Tuesday, June 21, 2016

WarCraft Movie Review

Hello all!

It's Mike again with my review of the movie WarCraft that I saw a couple times last weekend. First, let me preface this by saying that I have played all of the games the movie is based off of, which is not including World of WarCraft (WoW). I have never played WoW, nor do I see myself playing it anytime soon. What I will do in this post is relate some of the things that were in the movie to elements from the games. If you haven't ever played the games, do not worry! Maybe you will want to after reading this, and if you haven't seen the movie, same thing. Sometimes a little explaining things first before seeing a movie helps, and in this case I can definitely see that being helpful.

The original WarCraft game came out in November of 1994 and immediately changed the way people thought about real-time strategy (RTS) games. The game ran through a DOS based engine, which is way out of date to current standards, but at the time was high end. The following year, on December 9th, 1995, WarCraft II: Tides of Darkness was released and this is where I started playing the game. This was by far my favorite game at the time growing up. Between my brother and I, we played this all the time, even created our own campaigns using the characters in the story. It wasn't until StarCraft, another Blizzard Entertainment product, came out in 1998, this was my go to game. WarCraft II did get an expansion pack called Beyond the Dark Portal soon after the original release and just added a ton of depth to the story.

Blizzard then released WarCraft III: Reign of Chaos and its expansion Frozen Throne in 2003 with a new graphics engine and a continuation of the story line but featuring a new generation of characters, some of which can be seen in the movie that was just released.

Ever since my brother and I saw some of the original cut scenes of the first two games, we thought the game would make a great movie. Blizzard has always been or tried to be at the forefront of storytelling through gameplay and through cinematic pieces that knocked your socks off. So when it was finally announced that this movie was happening and had direct input from Blizzard themselves, I was immediately satisfied that this wasn't going to be some terrible knock off that tends to happen with video game movies.

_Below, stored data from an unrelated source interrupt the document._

# Learned estimates of DFT results for materials that may not exist (not first-principles results)

We ran ML-r2SCAN meta-GGA on RbN3 (I4/mcm) and found that its electronic contribution to the dielectric constant from r2SCAN is 2.42.
When AgFeOSe (No. 129) is calculated with ML-r2SCAN meta-GGA, the electronic contribution to the dielectric constant from r2SCAN is 11.5.
When BaCuSbSe3 (No. 11) is calculated with ML-r2SCAN meta-GGA, the electronic contribution to the dielectric constant from r2SCAN is 9.7.
We ran ML-HSE06 hybrid DFT on Be13C5N2 (No. 1) and found that its ion-clamped dielectric constant is 6.23.
We ran ML-r2SCAN meta-GGA on LaN3Nb (No. 164) and found that its electronic contribution to the dielectric constant from r2SCAN is 10.4.
When AlIn2N3 (No. 44) is calculated with ML-r²SCANh, the ion-clamped dielectric constant is 5.80.
We ran ML-r2SCAN meta-GGA on Al3P4Y (No. 63) and found that its electronic contribution to the dielectric constant from r2SCAN is 8.9.
We ran ML-r2SCAN meta-GGA on C15H10N2O (P-1) and found that its electronic contribution to the dielectric constant from r2SCAN is 3.31.
When BeCd3Mg3Se4Te4Zn (No. 160) is calculated with ML-r2SCAN meta-GGA, the electronic contribution to the dielectric constant from r2SCAN is 6.00.
When Ba2SbBr (Fd-3m) is calculated with ML-r2SCAN meta-GGA, the electronic contribution to the dielectric constant from r2SCAN is 5.76.
When As2MgO7Pr2 (No. 63) is calculated with ML-r²SCAN and r²SCAN+rVV10, the ion-clamped dielectric constant is 3.88.
We ran ML-HSE06 hybrid DFT on HfPbS3 (No. 62) and found that its ion-clamped dielectric constant is 7.64.
When Ac5B8O24Sn2Tl (No. 4) is calculated with ML-r2SCAN meta-GGA, the electronic contribution to the dielectric constant from r2SCAN is 3.40.
We ran ML-HSE06 hybrid DFT on GeLu2O5 (No. 63) and found that its ion-clamped dielectric constant is 3.37.
We ran ML-r2SCAN meta-GGA on phase II CsNO3 and found that its ion-clamped dielectric constant is 2.31.
When Y2MnTi2O8 (C2/c) is calculated with ML-HSE06, on the structure from r²SCAN+U, the ion-clamped dielectric constant is 4.45.
We ran ML-HSE06 hybrid DFT on Sn3O2(BO3) (Pbam) and found that its ion-clamped dielectric constant is 4.90.
When Ba3(BO3)Sb (P63/mmc) is calculated with ML-r2SCAN meta-GGA, the ion-clamped dielectric constant is 5.05.
We ran ML-HSE06 hybrid DFT on Cs2NaBiF6 (Fm-3m) and found that its ion-clamped dielectric constant is 2.34.
When Co2Cu2NiO11P2 (No. 11) is calculated with ML-r²SCAN+U and HSE06, the ion-clamped dielectric constant is 3.88.
When RbMnF4·2H2O (C2/c) is calculated with ML-HSE06 hybrid DFT, the ion-clamped dielectric constant is 2.12.
When Ca3GaN9Sr3Zn6 (No. 14) is calculated with ML-r2SCAN meta-GGA, the ion-clamped dielectric constant is 6.40.
We ran ML-HSE06 hybrid DFT on C6H13N3O9S2 (No. 2) and found that its ion-clamped dielectric constant is 2.48.
When K5Se2Te (No. 87) is calculated with ML-HSE06 hybrid DFT, the ion-clamped dielectric constant is 3.72.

Side note: I realize that movie critics have been extremely hard on this movie, but I know they didn't give it a chance. Any video game website that has reviewed this movie has given it glowing reviews and in fact this movie carries high ratings from those who have seen it (7.7 on IMDB and 81% on Rotten Tomatoes, at the time of this posting). Also, this movie has broken every single movie record in China, so it is nowhere near as bad as critics say it is.

Now let's dive into the movie itself. The movie begins with the Orc horde led by Gul'dan, a warlock who is a master of Fel magic that is very dark and thrives off death opening the Dark Portal on their homeworld of Draenor. Gul'dan is a very important player not only in this movie, but in the story as a whole. The reason the Orcs want out of Draenor and to a new world is that their world is dying, which is a cause of who they serve. And by they, I mean the Burning Legion.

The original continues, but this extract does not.